According to an elaborate programme released by the Prampram Traditional Council, a curfew will immediately follow right after the first celebration has ended. The second and third celebrations will follow the next Tuesday. The festival is a veneration of the ancestral deity, Lalue, and the first is held to honor her memory.

The final celebration is often taken into the lower side of Prampram, where the “Kplemi” or drum is lowered into the sea.

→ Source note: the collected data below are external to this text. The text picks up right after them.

# Properties predicted by machine learning for real and hypothetical materials (not calculations)

| formula | space group | method | remark | result |
|---|---|---|---|---|
| BaY4Ag9IrPd4 | Cm | ML-DFT-r2SCAN | - | C44 32.3 GPa |
| Ti3AlN | Cmcm | ML-DFT-r2SCAN | - | F_vib(1000 K) -224 meV atom⁻¹ |
| LaPdCuSi₂ | #119 | ML-DFT-r2SCAN | - | real part of the dielectric constant at a wavelength of 633 nm 0.9 |
| LiAlGeS3 | P21/m | ML-r2SCAN+rVV10 shifted to the HSE06 gap | - | E_onset (direct absorption, α = 1/μm) 2.26 eV |
| a-In₀.₅₂Ga₀.₃₈Zn₀.₁O₁.₄₅ | - | ML-r2SCAN+rVV10 | a learned potential made the glass | average cation coordination number 5.09 |
| La2Pt3Sb | Fmmm | ML-DFT-r2SCAN | - | elastic anisotropy index Aᵁ 0.88 |
| BaV3O8 | P21/m | ML-r2SCAN+U shifted to the HSE06 gap | - | α_dir(589 nm) 0.0 per μm |
| CaPd₃O₇ | #148 | ML-r2SCAN+rVV10 | - | modulus of elasticity 98 GPa |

Mn4SnH2Si4Y2O18 (space group P-1) was studied in ML-r2SCAN+U (remark: without LO-TO splitting), where its maximum zone-center phonon frequency (no LO-TO splitting) equals 2863 cm^-1.
the InP(110)–PdGa interface was studied in ML-r2SCAN with HSE06 band edges (remark: this method failed a lab check), where its Schottky barrier Φn equals 0.41 eV.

Estimates from a network trained on simulations for materials that may not exist:

[ML-r2SCAN] rhombohedral Ca2Sc15Al2 (R-3m): product of electrical resistivity ρ and carrier mean free path λ = 44.8 ×10⁻¹⁶ Ω m²
[ML-r2SCAN] CrTaMgCo (P-3m1): product of electrical resistivity ρ and carrier mean free path λ = 29.2 ×10⁻¹⁶ Ω m²
[ML-r2SCAN] rhombohedral U4AlGeAsC (R3m): product of electrical resistivity ρ and carrier mean free path λ = 36.2 ×10⁻¹⁶ Ω m²
[ML-r2SCAN] monoclinic La2PdAg6 (C2/m): product of electrical resistivity ρ and carrier mean free path λ = 20.5 ×10⁻¹⁶ Ω m²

Prior to that, an appropriate customary rite will be performed by the Chief Priest of the Traditional Area, Nii Ayertey Charway Labia.

As part of an elaborate spiritual rites towards the festival, a symbolic visit to the ancestral forest was performed near the forecourt of the Prampram District Assembly.

The all-white spiritual ceremony which was attended by members of the Prampram Traditional Council, led by its President and the Paramount Chief, Nene Tetteh Wakah III, was used to ask for blessings for the people of Prampram and environs.

Explaining the rationale behind the event, Nii Ayiku Obleh IV or Numlor Kpanyor, a counsellor and prominent member from Kley, one of four quarters making up Prampram, said the “Huemiyami” in Dangbe or the visit to the ancestral forest, offers the spiritual heads in the town an opportunity to come together and seek God’s blessings.

He said spiritual fortification is an integral part of every human being and before the beginning of an important exercise as the Kpledomi, it is important the town goes before the Lalue deity, to seek the blessings of God for the town and its people.

“We pray for the good of the land; for our fishermen, farmers, teachers, drivers, and any other professional to be flourish in whatever they do,” he said.

“We also pray for those who are desperately seeking to have children to not only be blessed with them but have the patience and wisdom to raise the children in the appropriate way,” Nii Ayiku Obleh IV asserted.

According to him, what is done during the event is no different from what other religious bodies, especially the Christians do in their various places of worship.

Nii Ayiku Obleh IV also pleaded with natives of the town to actively participate in their festival, since it is a true representation of their own identity.

The colourful ceremony was also witnessed by the traditional queen mother Naa Osabu Abbey I, Asafoatsemeyi and Asafoanyemi, divisional chiefs from the traditional areas and members of the public.